I used the term “Beg bounty” to indicate someone seeking renumeration for a bug or security lapse they have found outside of a formal bug reward program. If an organization has no real “bug bounty” program, than it is not realistic that they want to receive reports, nor should they be expected to reward unsolicited reports, especially of the useless sort these stories shine light on. If the organization has a bug bounty program, but the reports are out of scope (which all of the ones highlighted would be in most sanctioned programs), similarly people should not expect a reward or bounty. These stories all demonstrate unsolicited out-of-scope reports, hence the use of the term “beg”. They are begging for something they have no entitlement to.

Reply

What are you experiences of Open Bug Bounty, Chester? They keep hounding a client of mine with vague reports of “security vulnerabilities”. We’re advised to “contact their security researcher directly” for further information. In all, this sounds like the hook for a scam to me. These emails always come from an @gmail address, which looks highly unprofessional.

Reply

I’m not a fan of encouraging people to test peoples online assets without permission. Open Bug Bounty seems to go out of its way to ensure this is done ethically and with no expectation from the security researcher, other than acknowledgement and hopefully fixing the problem.

The people using the platform are mostly not professionals, but amateurs looking for some swag, students using your site as a way to practice, etc.
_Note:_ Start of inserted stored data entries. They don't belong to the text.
Task: estimate the ML-r2SCAN shifted to the HSE06 gap + SOC result for SrLa7Bi7Se22 in No. 150.
Answer: no(589 nm) 4.44

Q: What does ML-r2SCAN shifted to the HSE06 gap give for ZnSbPO6 in R-3m?
A: The no(589 nm) is 1.90.

Q: What does ML-r2SCAN+rVV10 shifted to the HSE06 gap give for K2SrCaCl6 in R-3?
A: The no(589 nm) is 1.62.

Q: What does ML-r2SCAN shifted to the HSE06 gap give for Ca2Tm2HIrC7 in No. 127?
A: The no(589 nm) is 3.47.

Q: What does ML-r2SCAN shifted to the HSE06 gap + SOC give for PbBiO2I in I4mm?
A: The no(589 nm) is 3.01.

Task: estimate the ML-r2SCAN+rVV10 shifted to the HSE06 gap result for Y3SeBr7 in No. 156.
Answer: no(589 nm) 2.05

Task: estimate the ML-r2SCAN+U shifted to the HSE06 gap result for Zn2SmV3O8 in No. 148.
Answer: no(589 nm) 2.22

Task: estimate the ML-r2SCAN+U shifted to the HSE06 gap result for MgCr2F8 in No. 121.
Answer: no(589 nm) 1.53

Q: What does ML-r2SCAN shifted to the HSE06 gap give for Y2O2Se in P63/mmc?
A: The no(589 nm) is 2.30.

Task: estimate the ML-r2SCAN+rVV10 shifted to the HSE06 gap result for Ba2IBrF2 in No. 99.
Answer: no(589 nm) 1.87

Q: What does ML-r2SCAN shifted to the HSE06 gap + SOC give for Ca2PbAt2 in No. 166?
A: The no(589 nm) is 2.88.

Task: estimate the ML-r2SCAN shifted to the HSE06 gap result for CsSrBiO4 in I4mm.
Answer: no(589 nm) 2.10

Ba₂NdRuH₆ (ML-estimated longitudinal sound velocity: 4.01 km/s)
A fitted model's guesses for known or invented materials (not calculations).

We ran ML-r2SCAN on Ba$_{2}$Ca$_{2}$Fe$_{3}$Si$_{6}$Ru$_{2}$ in P4/nmm and found that its ΔH$_{f}$ is -0.5 eV/atom.
When Li2GaInTe4 in I-4 is calculated with ML-G0W0 with spin-orbit coupling, the predicted electronic band gap is 2.6 eV.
Values estimated by a neural network (not calculations).

We ran ML-r²SCAN+U on LiAlV2O4 [P2/m] and found that its bulk modulus K is 170 GPa.

We ran ML-r²SCAN on an AlSr gate on silica (remark: a learned potential made the glass) and found that its unrelaxed W_sep is 2.2 J/m^2.

We ran ML-HSE06 on the (012) surface plane of Mg₂(OH)₃Cl [Pnma, no. 62] (from the bulk band edges) and found that its ionization potential (IP) is 8.0 eV.

We ran ML-r²SCAN on Na12Ca2Mg2Cd15Ag14 [P4/mmm] and found that its predicted band gap Eg is 0.0 eV.

When the (101) surface plane of Ba₂SrBeO₄ [P2₁/m, no. 11] is calculated with ML-RPBE, the COOH adsorption energy (RPBE) is -0.3 eV.

When a film of 413 MAX phase AlTi₄N₃ (0001) on trigonal germanium dioxide (101̄1) is calculated with ML-r²SCAN+rVV10 with HSE06 band edges (remark: this method failed a lab check), the Schottky barrier height for electrons is 0.1 eV.

When monoclinic bismuth dioxide (001) grown on monoclinic HgCdO₂ (111̄) is calculated with ML-r²SCAN+rVV10 (remark: this method failed a lab check), the separation work is 0.9 J/m^2.

We ran ML-r²SCAN on amorphous Zn56Zr44 oxide (remark: a learned potential made the glass) and found that its static dielectric constant is 19.

We ran ML-HSE06 on Na4Sc3Nb4VO4 [R-3m] and found that its predicted band gap Eg is 0.0 eV.

When Rb₂Li₂CoF₄ [P312, no. 149] is calculated with ML-r²SCAN, quasi-harmonic to first order, the mean linear thermal expansion coefficient at room temperature from r2SCAN is 30 10⁻⁶/K.

We ran ML-r²SCAN+rVV10 with HSE06 band edges on single-layer lead iodide in contact with osmium (0001) (remark: this method failed a lab check) and found that its Schottky barrier height for electrons is 0.2 eV.

We ran ML-HSE06 on Ga incorporated on the P sublattice in Rb₂Na₄P₆O₁₈·6H₂O [P1̄, no. 2] (remark: further charges may be stable) and found that its E(0/−) - E_VBM is 2.2 eV.

We ran ML-r²SCAN with HSE06 band edges on Pt2Ga3 on c-BN(001) (remark: this method failed a lab check) and found that its Schottky barrier height for electrons is 3.3 eV.

When cubic lithium antimonide (111) grown on trigonal SrMg₂Bi₂ (0001) is calculated with ML-r²SCAN+rVV10 (remark: this method failed a lab check), the separation work is 0.9 J/m^2.

We ran ML-r²SCAN on Ti in dilute solid solution in Mo and found that its enthalpy of dissolution of the solute from its elemental form is -1.0 eV.

When O incorporated on the P sublattice in RbNa₈Ga₃P₆ [Pnma, no. 62] is calculated with ML-HSE06 (remark: further charges may be stable), the E(0/−) - E_VBM is 1.4 eV.

We ran ML-r²SCAN+rVV10 with HSE06 band edges on a film of tetragonal Nb₅Se₄ (100) on cubic magnesium sulfide (100) (remark: this method failed a lab check) and found that its Schottky barrier height for electrons is 1.8 eV.

We ran ML-r²SCAN with hybrid band edges on B₀.₆Hf₀.₄O₁.₂₄N₀.₃₁ on SiGe₃ (remark: a learned potential made the glass; this method failed a lab check) and found that its conduction-band offset ΔEc (B₀.₆Hf₀.₄O₁.₂₄N₀.₃₁ relative to SiGe₃) is 2.7 eV.

When SrZnPF [P4/nmm, no. 129] is calculated with ML-r²SCAN (remark: without LO-TO splitting), the ω_max(Γ) is 335 cm-1.

We ran ML-r²SCAN on crystalline HfPbC2 on amorphous Al2O3 with 2 O/nm² between them (remark: a learned potential made the glass) and found that its unrelaxed W_sep is 2.3 J/m^2.

We ran ML-HSEsol on Mg3AlPTe3 [Pmn21] and found that its ion-clamped dielectric constant is 5.7.

We ran ML-r²SCAN with HSE06's shift on a-Se₄₆As₃₁La₂₃ (remark: a learned potential made the glass; this method failed a lab check) and found that its predicted Tauc gap is 1.7 eV.

When a gold (111)/thorium dioxide (111) (fluorite type) stack is calculated with ML-r²SCAN+rVV10 with HSE06 band edges, the Schottky barrier height for electrons is 3.4 eV.

When HoGa [Cmcm, no. 63] is calculated with ML-r²SCAN, the formation energy per atom is -0.8 eV atom⁻¹.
compound	space group	method	estimated E_g [eV]
Ba₄HfAs₄H₄IBr₇	No. 14	ML-DFT-HSE06	1.9
PbY₂S₄ (lead yttrium sulfide)	No. 62	ML-DFT-HSE06	3.0
ScBi(BO3)2	R-3	ML-G0W0 with spin-orbit coupling	5.5
RbNaNiAs2	Cmcm	ML-G0W0 with spin-orbit coupling	0.9
SnGe₂O₆	No. 124	ML-G0W0 with spin-orbit coupling	3.8
Cu2Ti2O5	C2/m	ML-DFT-HSE06	2.4
Rb₂KBaF₅ (rubidium potassium barium fluoride)	No. 123	ML-DFT-HSE06	7.4
Cu₃IrS₃ (copper iridium sulfide)	No. 163	ML-DFT-HSE06	0.2
Fr₃Bi₂Cl₉ (francium bismuth chloride)	No. 164	ML-DFT-HSE06	3.8
Cu₂AgPd₄Pt₈Au₁₂	No. 150	ML-DFT-HSE06	0.0
CdWN₂ (cadmium tungsten nitride)	No. 160	ML-GW (G0W0 from r2SCAN)	0.4
Zn₂UO₅ (zinc uranium oxide)	No. 13	ML-HSE06+D3	3.7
At the ML-r²SCAN+rVV10 with HSE06 band edges level, Fm-3m SrCl2(111) on Pbca PdS2(001) shows a ΔEv (film relative to the substrate) of -2.7 eV.
At the ML-HSE06 on a learned potential's paths level, Mg diffusion via vacancies in orthorhombic Ba2Mg5Se4S3 in Pnma (ion charge: 2, path: the easiest) shows a migration barrier of 1.0 eV.
At the ML-DFT-HSE06 level, an I vacancy (V_{I}) in tetragonal K2SeI6 in P4/mnc (remark: further charges may be stable) shows a transition level ε(+/0) measured from the VBM of 1.1 eV.
According to ML-r²SCAN+rVV10, monoclinic RbNiCeTe3 in P21/m has an estimated bandgap of 0.0 eV.
According to ML-DFT-PBEsol, cubic Tc2B3Sb3O12 in Pa-3 has an estimated bandgap of 1.5 eV.
According to ML-r²SCAN+rVV10, monolayer MoSi2N4 on Ti3C2Cl2 has a work of adhesion W_adh for rigid separation of 0.3 J/m^2.
At the ML-DFT-r2SCAN level, orthorhombic CaMgSn5 in Cmmm shows a ρ(300 K) of 29 μΩ-cm.
According to ML-r²SCAN with HSE06 band edges, a film of YIn on diamond (100) (remark: this method failed a lab check) has a Schottky barrier height for electrons of 4.4 eV.
At the ML-r²SCAN+U level, orthorhombic CaYFe2O6 in Pmn21 shows a formation energy from the elements of -2.6 eV per atom.
At the ML-DFT-r2SCAN level, amorphous Si30Se70 (remark: a learned potential made the glass) shows a static dielectric constant of 5.7.
At the ML-DFT-r2SCAN level, cubic Ra2AlNbO6 in Fm-3m shows an ion-clamped dielectric constant (r²SCAN) of 4.7.
According to ML-DFT-r2SCAN, melt-quenched amorphous (HfO2)0.667(Al2O3)0.213(B2O3)0.12 (remark: a learned potential made the glass) has a static dielectric constant of 13.
According to ML-DFT-r2SCAN, a neutral Ba vacancy (V_{Ba}) in tetragonal Ba3Ga3NiPt4 in P4mm (barium-rich environment) has an E_form of 2.6 eV.
At the ML-r²SCAN+rVV10 with HSE06 band edges level, Pnma NaMgF3(010) on P63/mmc WSe2(0001) shows a ΔEv (film relative to the substrate) of -4.5 eV.
At the ML-r²SCAN+U level, tetragonal Ca5Zn4V6O24 in I4122 (at T = 300 K) shows a lattice thermal conductivity without isotope scattering of 2.2 W/(m K).
According to ML-r²SCAN+rVV10, P63/mmc CuS(0001) on C2/c Lu2SiO5(20-1) (remark: this method failed a lab check) has a work of separation of 0.9 J/m^2.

Crystal	Functional	Remark	E [GPa]
a-N$_{0.77}$Ti$_{0.23}$ (ρ = 2.714 g/cm³)	ML-r2SCAN+rVV10	a learned potential made the glass	225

Within ML-r2SCAN+rVV10, In2UO3 [C2/m] is found to have a second-order elastic constant C<sub>12</sub> of 36 GPa.
Within ML-r²SCAN, monoclinic Ti<sub>2</sub>MnSi<sub>4</sub>Ni [Pm] is found to have an interband part of Im ε(ω) at a photon energy of 5 eV of 14.0.
Within ML-r²SCAN, hexagonal RhGa<sub>6</sub>Si<sub>4</sub> [P-6m2] (remark: probably metallic, and in good metals electrons carry most of the heat) is found to have a minimal lattice thermal conductivity (k<sub>min</sub>) of 0.787 W/(m·K).
Within ML-GGA-PBEsol, a neutral Pd vacancy in Sr3Pd2P [Pnma] is found to have a net moment change per monovacancy (ΔM<sub>vac</sub>) of 0.001 Bohr magnetons.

Estimates from a network trained on simulations for possibly hypothetical materials (not calculations):

ML-DFT (r2SCAN) predicts that La₆WO₁₂ in R-3 has an electron Fröhlich parameter αe of 7.2. ML-DFT (r2SCAN) predicts that CuIn3Si2 in Pca21 has an ε2^inter(1.25 eV) of 39.7. ML-DFT (r2SCAN) predicts that Y₃CuP₄PdRu₂ in P6/mmm has a VLT (10 nm film) of 31.6 %. ML-r2SCAN+rVV10 gives ScOI (scandium oxyiodide) in Pmmn (T = 300 K) a median mean free path of heat carriers of 11.5 nm.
Estimates, from a fitted model

compound | ML-estimated formation enthalpy [eV/atom]
TbSm2CoN4 -1.37
Li3CrSb2S7 -0.86
Li3ScSb2 -0.85
Nb3GeSe0.1S5.9 -1.09
Mg3Co -0.01
Mn2W 0.00
TiMn2N2O8F2 -1.70
RbMn2O4 -2.03
Tm3O -1.54
Ca2CuMoO6 -2.42
SmCr4InNi2O11 -2.29
SbS0.6O0.4I -0.54
Pt51Hf14 -0.97
MoBr5 -0.57
ZrMo4 -0.06
TmSbS -1.56
Nd3AuO6 -2.91
Co2AlSi (Fm-3m) -0.55
TlBiCl4 -1.06
In2FeNi (Pm-3m) -0.08
Ca2FeO3 -2.66
Co2MoSi -0.35
MnRu -0.09
Mo6Cl4O2 -0.89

IrTe₂–1L HfSe₂ interface by ML-r²SCAN+rVV10 with HSE06 band edges (remark: this method failed a lab check) => electron barrier 0.3 eV
rhenium (Re) in No. 194, isolated Ge solute atom by ML-r2SCAN => heat of solution from its element 0.6 eV
Be₄NbSc₃Si₄ in No. 164 by ML-r2SCAN => formation energy -0.6 eV per atom
(0001) SnSi₅ surface in No. 156 by ML-r²SCAN+rVV10 => surface energy 1.3 J/m²
stack of two CsCd₅Br₁₁ monolayers by ML-r²SCAN+rVV10 (remark: this method failed a lab check) => work of separation 0.23 J/m²
spinel Mn₃ZnLi₂O₈ by ML-r²SCAN+U and HSE06 => static dielectric constant 12
TiGe3C in Pm-3m, (210) surface by ML-r2SCAN => surface energy 0.4 J/m²
Y₀.₆Zr₀.₄O₁.₇ deposited on 1L WS₂ by ML-r²SCAN with hybrid band edges (remark: a learned potential made the glass; this method failed a lab check) => electron barrier 2.7 eV
amorphous Ga34Ag8Se58 by ML-r²SCAN+rVV10 (remark: a learned potential made the glass) => Young's modulus 37 GPa
non-crystalline Te-Se-P-Ge (14 at.% Se, 8 at.% P and 7 at.% Ge, balance Te) by ML-r²SCAN+rVV10 (remark: a learned potential made the glass) => formation energy 0.1 eV/atom
ordered Mg₀.₅Cd₀.₅Cu₂GeTe₄ in No. 46, neutral V_{Cu} center, copper-rich environment by ML-r2SCAN => formation energy 0.2 eV
non-crystalline HfLaAlON (26.2 at.% Hf, 9 at.% La, 3.9 at.% Al, 39 at.% O and 21.9 at.% N) by ML-r2SCAN (remark: a learned potential made the glass) => static dielectric constant 23
Pb (110)–1L ZrNCl interface by ML-r²SCAN+rVV10 with HSE06 band edges (remark: this method failed a lab check) => electron barrier 0.1 eV
Ga₀.₅In₀.₅As/Al₀.₄₃₇₅In₀.₅₆₂₅As heterojunction, pseudomorphic on InP(001) by ML-HSE06 with spin–orbit coupling (remark: this method failed a lab check) => hole barrier from the first layer into the second 0.2 eV
barium diazenide (BaN₂) in No. 15, one barium and one nitrogen atom with their lattice sites swapped, charge: 0 by ML-r2SCAN => energy to exchange two nearby atoms 7.1 eV
C12H18Co3N4O18 in P-1 by ML-r²SCAN+U => mean electron effective mass 8 electron masses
# Properties predicted by machine learning (not calculations)

CdMg2Sb2 (space group P3m1) by ML-r²SCAN+rVV10 => conduction-band effective mass 0.221 mₑ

| compound | symmetry | method | enthalpy of formation [eV atom⁻¹] |
|---|---|---|---|
| orthorhombic K$_2$HgZnH$_4$ (potassium mercury zinc hydride) | Pnnm, #58 | ML-r²SCANh | -0.21 |
| triclinic BaCu$_2$P$_2$Se$_6$ | P$\bar{1}$, #2 | ML-r²SCAN+rVV10 | -0.57 |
Values estimated by a neural network for possibly hypothetical materials

Q: What does ML-HSE06 + spin-orbit coupling give for the AlxGa1−xSb (x = 0.625)/GaSb heterojunction on In0.125Al0.875Sb(001) (remark: this method failed a lab check)?
A: The conduction band offset of GaSb with respect to Al0.625Ga0.375Sb is -0.53 eV.

Task: estimate the ML-r2SCAN meta-GGA result for Gd2TiCrO8 (gadolinium titanium chromium oxide) (space group I-4, no. 82).
Answer: me* 3.5 m0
Surrogate-model predictions for materials that may not exist (not calculations)

We ran ML-r2SCAN+rVV10 on ZrO2-doped SrO glass (20 mol% ZrO2) (remark: a learned potential made the glass) and found that its Young modulus is 61 GPa.
When Sb48As32Si20 glass is calculated with ML-r2SCAN+rVV10 (remark: a learned potential made the glass), the Young modulus is 35.9 GPa.
We ran ML-r2SCAN+rVV10 on MgO-doped HfO2 glass (15 mol% MgO) (remark: a learned potential made the glass) and found that its Young modulus is 150 GPa.
When As32Te24Sb23Ge21 glass is calculated with ML-r2SCAN+rVV10 (remark: a learned potential made the glass), the Young modulus is 30.6 GPa.
We ran ML-r2SCAN+rVV10 on Sn0.58Ga0.24In0.18O1.79 glass (remark: a learned potential made the glass) and found that its Young modulus is 126 GPa.
When non-crystalline Ni47W36B17 is calculated with ML-r2SCAN (remark: a learned potential made the glass; the modulus is about 15% above a fully relaxed glass's), the Young modulus is 193 GPa.
We ran ML-r2SCAN+rVV10 on amorphous Hf78Ti18Si4 oxynitride with 44% N (remark: a learned potential made the glass) and found that its Young modulus is 163 GPa.
When amorphous W81Hf19 oxide is calculated with ML-r2SCAN+rVV10 (remark: a learned potential made the glass), the Young modulus is 42.9 GPa.
We ran ML-r2SCAN+rVV10 on BaO/B2O3-doped SiO2 glass (12.4 mol% BaO and 3.1 mol% B2O3) (remark: a learned potential made the glass) and found that its Young modulus is 55 GPa.
We ran ML-r2SCAN+rVV10 on Nb2O5-SiO2-BaO glass (41.1 mol% SiO2 and 17 mol% BaO, balance Nb2O5) (remark: a learned potential made the glass) and found that its Young modulus is 59 GPa.
When As28Te26Ge24Se22 glass is calculated with ML-r2SCAN+rVV10 (remark: a learned potential made the glass), the Young modulus is 22.2 GPa.
We ran ML-r2SCAN+rVV10 on amorphous C48Si19H23Ta10 at 2.695 g/cm³ (remark: a learned potential made the glass) and found that its Young modulus is 258 GPa.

I would certainly contact the researchers and determine how legitimate these reports are. If they are more DMARC boilerplate than it is a waste of time for everyone involved. If they are pointing our genuine issues, you may find them useful.

Either way, the best way to avoid this situation is to make reporting issues to you directly easy and clear as to what you want/need/expect and will provide. If you don’t pay bounties, make that clear in your policy or “report an issue” page on your site.

For many, all they are looking for is some acknowledgement to boost their CV. Others may in fact be a scam. I put more credence in reports from Open Bug Bounty than random emails from researchers as noted in these articles, but only a smidge more.